BARCLAYS is preparing to give a boost to the banking industry tomorrow, when it is expected to kick off the UK bank reporting season by announcing a bumper £11.2bn profit haul.
The figure includes a £6.2bn one-off profit on the sale of its asset management arm Barclays Global Investors to BlackRock last year – a deal expected to net Bob Diamond, the chief executive of the Barclays Capital investment banking division, a windfall of around £20m.
The bank, which is also expected to report strong results in investment and retail banking, is likely to set aside up to £4.5bn in total for staff compensation. But the payouts will represent a significantly lower proportion of revenues than in previous years, as Barclays follows its peers in cutting its investment banking compensation ratio to just 38 per cent, from 44 per cent last year.

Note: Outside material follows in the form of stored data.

Formula  Symmetry  Case  Method  Remark  Result  measured
Al1 Ga1 In1 P3  #8  -  GGA-PBEsol  -  hole conductivity effective mass (directional harmonic mean) 0.243 m_0  -
Ba3 O9 Sn1 Ti2  #65  -2.4% uniaxial strain along [100]  r2SCAN+D3(BJ)-ATM  doubtful  hole conductivity effective mass (directional harmonic mean) 1.112 m_0  -
Al1 La3 O6  #6  -  GGA-PBEsol  doubtful: it relaxed to a cell whose proportions differ from the given one's by over 8%  hole conductivity effective mass (directional harmonic mean) 2.482 m_0  -
Hf1 O8 Zr3  #166  -  r²SCAN  -  hole conductivity effective mass (directional harmonic mean) 0.712 m_0  -
Al5 As4 P1  #160  -  RPBE  -  hole conductivity effective mass (directional harmonic mean) 0.288 m_0  -
K4 S4 Sn1  #215  -0.75% biaxial strain in the (001) plane  PBEsol+D3(BJ)  doubtful  hole conductivity effective mass (directional harmonic mean) 3.239 m_0  -
GaInBN3  P3m1  -  optB88-vdW  -  hole conductivity effective mass (directional harmonic mean) 0.383 m_0  -
Cd1 Mg4 S3 Se2  #160  -  GGA-PBEsol  -  hole conductivity effective mass (directional harmonic mean) 0.574 m_0  -
Ga6Al2P7As  P3m1  +1.5% biaxial strain in the (0001) plane  r²SCAN  -  hole conductivity effective mass (directional harmonic mean) 0.331 m_0; E_strained − E_unstrained 5.674 meV/atom; average in-plane stress (tensile positive) 2.933 GPa  -
cadmium gallium sulfide  #227  -  GGA-PBEsol  -  hole conductivity effective mass (directional harmonic mean) 0.672 m_0  CdGa2S4 (I-4): hole mass 0.59 m_e (single crystal, 10 K, analysis of measured exciton spectra)
lithium indium ditelluride  #160  -  r²SCAN  -  hole conductivity effective mass (directional harmonic mean) 0.417 m_0  -
BST 50/50  #225  +3% uniaxial strain along [111]  GGA-PBEsol  doubtful  hole conductivity effective mass (directional harmonic mean) 1.143 m_0  -
Zn6S5Se  P3m1  -  PBE+rVV10L  -  hole conductivity effective mass (directional harmonic mean) 0.413 m_0  -
HfZrSnGeO8  Pm  -1% uniaxial strain along [001]  GGA-PBEsol  -  hole conductivity effective mass (directional harmonic mean) 1.738 m_0; E_strained − E_unstrained 0.558 meV/atom; longitudinal stress in uniaxial tension (+) or compression (−) -1.345 GPa  -
WMoSe2Te2  P-6m2  -2.4% biaxial strain in the (0001) plane  LDA  -  hole conductivity effective mass (directional harmonic mean) 0.476 m_0; E_strained − E_unstrained 17.38 meV/atom; average in-plane stress (tensile positive) -5.435 GPa  -
InGa4N5  I-4  -  r²SCAN  -  hole conductivity effective mass (directional harmonic mean) 0.318 m_0  -
chromium(VI) oxide  #40  -  LDA  doubtful  hole conductivity effective mass (directional harmonic mean) 2.440 m_0  -
Br6 K2 Pb1 Sn1  #123  at 2 GPa  PBE+D3  -  hole conductivity effective mass (directional harmonic mean) 0.048 m_0  -
WO3  Pm-3m  -  GGA-PBE  doubtful  hole conductivity effective mass (directional harmonic mean) 1.735 m_0  -
vaterite calcium carbonate (Ama2 model)  -  -  GGA-PBE  doubtful  hole conductivity effective mass (directional harmonic mean) 2.918 m_0  -
MgZnCl4  C2/m  -1.6% biaxial strain in the (100) plane  PBE+D3(BJ)  doubtful  hole conductivity effective mass (directional harmonic mean) 1.320 m_0  -
O8 Si3 Sn1  #160  -  GGA-PBE  doubtful  hole conductivity effective mass (directional harmonic mean) 2.212 m_0  -
Mg2ZnCdO4  P-4m2  +2% uniaxial strain along [110]  RPBE  doubtful  hole conductivity effective mass (directional harmonic mean) 0.718 m_0  -
Hf4Zr2SiGeO16  P-4m2  -  GGA-PBEsol  -  hole conductivity effective mass (directional harmonic mean) 2.909 m_0  -
BiIn3O6  R3  +1% biaxial strain in the (0001) plane  LDA  -  hole conductivity effective mass (directional harmonic mean) 2.220 m_0; E_strained − E_unstrained 2.233 meV/atom; average in-plane stress (tensile positive) 2.738 GPa  -
Cl2 In1 Te2 Y1  -  sheet, +2.4% biaxial strain in its plane  GGA-PBEsol  -  hole conductivity effective mass (directional harmonic mean) 0.747 m_0  -
S1 Se5 Sn3  -  sheet, +1% biaxial strain in its plane  revPBE  -  hole conductivity effective mass (directional harmonic mean) 0.393 m_0  -
SnBi2Te4  R-3m  -  rev-vdW-DF2  -  hole conductivity effective mass (directional harmonic mean) 0.086 m_0  -
O5 Ta1 V1  #11  +1% uniaxial strain along [100], other dimensions held  GGA-PBE  -  hole conductivity effective mass (directional harmonic mean) 2.485 m_0  -
F2 O1 Sn2  #12  -  r²SCAN  doubtful  hole conductivity effective mass (directional harmonic mean) 0.742 m_0  -
cubic perovskite yttrium monoaluminate  -  at 5 GPa  GGA-PBEsol  -  hole conductivity effective mass (directional harmonic mean) 0.726 m_0  -
Nowotny–Juza lithium zinc phosphide  -  -1% biaxial strain in the (001) plane  GGA-PBE  -  hole conductivity effective mass (directional harmonic mean) 0.223 m_0  -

DFT results

Q: What does transition-state theory on rev-vdW-DF2//r²SCAN+rVV10 give for the reaction Mo(CO)6 → Mo(CO)5* + CO* at a full inhibitor layer of benzotriazole (bound by benzotriazole → C6H5N3*; 2.0 per nm²) on bare W(110) slab (1.48 nm² cell, gas at 10 Pa) (remark: not checked against measurements; from a constrained structure, not a true saddle; with estimated vibrations)?
A: The log10 of the backward rate constant (s⁻¹) at 250 °C is 5.3 and the log10 of the forward rate per site in s⁻¹ at 250 °C, ignoring the reverse reaction is 4.1.

Q: What does transition-state theory on r²SCAN+rVV10 give for the reaction Ru(EtCp)2 → C14H17Ru* + H* (by C-H scission, on the surface's metal atoms; Ru(EtCp)2 = bis(ethylcyclopentadienyl)ruthenium) at a full inhibitor layer of trimethoxy(propyl)silane (bound by Si(nPr)(OMe)3 → SiC5H13O2* + CH3O*; 1.7 per nm²) on bare TiN(100) (1.78 nm² cell, gas at 10 Pa) (remark: not checked against measurements; from a constrained structure, not a true saddle; other bonds change too; with estimated vibrations)?
A: The log10 of the backward rate constant (s⁻¹) at 250 °C is 12.7 and the log10 of the reactive uptake coefficient at 250 °C is -18.2.

Q: What does transition-state theory on r²SCAN+rVV10 give for the reaction RuO4 → RuO3* + O* at a full inhibitor layer of butylphosphonic acid (bound by BuPO3H2 → PC4H10O3* + ½ H2; 5.4 per nm²), less one molecule per cell, on bare Cu(111) (1.48 nm² cell, gas at 10 Pa) (remark: not checked against measurements; from a constrained structure, not a true saddle; the inhibitors move aside, over an unknown barrier; the reference layer relaxed to a lower form; the top may be a constrained point on the way into the layer; with estimated vibrations)?
A: The log10 of the backward rate constant (s⁻¹) at 250 °C is -1.3.

Task: estimate the transition-state theory on optB88-vdW//r²SCAN+rVV10 result for the reaction O-H* + Hf(NMe2)4 → O-Hf(NMe2)3* + HNMe2 (Hf(NMe2)4 = tetrakis(dimethylamido)hafnium) at a full inhibitor layer of (diethylamino)trimethylsilane (bound by SiMe3(NEt2) + H* → SiC3H9* + C4H11N; 2.5 per nm²) on amorphous HfO2 with 6.7 OH per nm² (1.19 nm² cell, gas at 10 Pa) (remark: not checked against measurements; a surface atom is drawn up, over an unknown barrier; one patch of a glass that a learned potential made; the top may be a constrained point on the way into the layer; with estimated vibrations).
Answer: log10 of the backward rate constant (s⁻¹) at 250 °C 4.9

Task: estimate the transition-state theory on rev-vdW-DF2//r²SCAN+rVV10 result for the reaction Ru(C6H6)(chd) → C12H13Ru* + H* (by C-H scission; Ru(C6H6)(chd) = (benzene)(1,3-cyclohexadiene)ruthenium) on bare Ru(0001) (1.01 nm² cell, gas at 10 Pa) (remark: this method missed its lab check on sticking probabilities; crowded by its periodic images).
Answer: log10 of the backward rate constant (s⁻¹) at 250 °C 8.8 and log10 of the reactive uptake coefficient at 250 °C 0.0

Task: estimate the transition-state theory on r²SCAN+rVV10 result for the reaction MoCl5 → MoCl4* + Cl* at a full inhibitor layer of isopropanol (bound by iPrOH → C3H7O* + ½ H2; 3.9 per nm²) on bare Mo(110) slab (1.54 nm² cell, gas at 10 Pa) (remark: not checked against measurements; other bonds change too; the inhibitors move aside, over an unknown barrier; with estimated vibrations).
Answer: log10 of the backward rate constant (s⁻¹) at 400 °C 11.6 and log10 of the forward rate per site in s⁻¹ at 400 °C, ignoring the reverse reaction 4.1

Task: estimate the transition-state theory on ωB97M-V//r²SCAN+rVV10 result for the reaction OH* + PhCOOH → C7H5O2* + H2O (PhCOOH = benzoic acid) on OH-terminated amorphous Al<sub>2</sub>O<sub>3</sub> (7.2 OH nm⁻²) (1.11 nm² cell, gas at 10 Pa) (remark: r2SCAN+rVV10 missed its lab check on sticking probabilities; a lower path may exist; an unconfirmed saddle; one patch of a glass that a learned potential made; the slab has a lower form; with estimated vibrations).
Answer: log10 of the backward rate constant (s⁻¹) at 250 °C 12.0 and log10 of the reactive uptake coefficient at 250 °C 0.0

Q: What does transition-state theory on HSE06-D3(BJ)//r²SCAN+rVV10 give for the reaction O-H* + Hf(OtBu)4 → O-Hf(OtBu)3* + tBuOH (Hf(OtBu)4 = tetrakis(tert-butoxo)hafnium) on hydroxylated m-ZrO<sub>2</sub>(-111) with 4.5 bridging OH/nm² (1.33 nm² cell, gas at 10 Pa) (remark: r2SCAN+rVV10 missed its lab check on sticking probabilities)?
A: The log10 of the backward rate constant (s⁻¹) at 250 °C is 13.0 and the log10 of the reactive uptake coefficient at 250 °C is 0.0.

Task: estimate the transition-state theory on rev-vdW-DF2//r²SCAN+rVV10 result for the reaction O-H* + Hf(MeCp)2Me2 → O-Hf(MeCp)2Me* + CH4 (Hf(MeCp)2Me2 = dimethylbis(methylcyclopentadienyl)hafnium) at a full inhibitor layer of (dimethylamino)trimethylsilane (bound by SiMe3(NMe2) + H* → SiC3H9* + C2H7N; 2.8 per nm²) on OH-terminated amorphous SiO<sub>2</sub> (4.1 OH nm⁻²) (1.45 nm² cell, gas at 10 Pa) (remark: not checked against measurements; a spectator ligand has slipped on or left its metal; from a constrained structure, not a true saddle; one patch of a glass that a learned potential made; the slab has a lower form; with estimated vibrations).
Answer: log10 of the backward rate constant (s⁻¹) at 250 °C 3.8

The move comes after other global investment banks slashed their compensation ratios as a gesture to ward off populist anger over hefty payouts. Goldman Sachs last month announced it had cut the amount of revenues it paid out to staff to 36 per cent, a world away from the 49 per cent it awarded for 2008, while Credit Suisse last week announced a historically low pay ratio of 41 per cent for the 2009 financial year.
Royal Bank of Scotland, which is now 84 per cent-owned by the taxpayer, is also thought likely to use a depleted ratio of under 30 per cent to stave off criticism when it reports later this month.
Barclays’ top executives have agreed to defer 100 per cent of their bonuses for three years, while other senior staff will be subjected to a deferral of 60 per cent of payouts, in line with G20 compensation guidelines.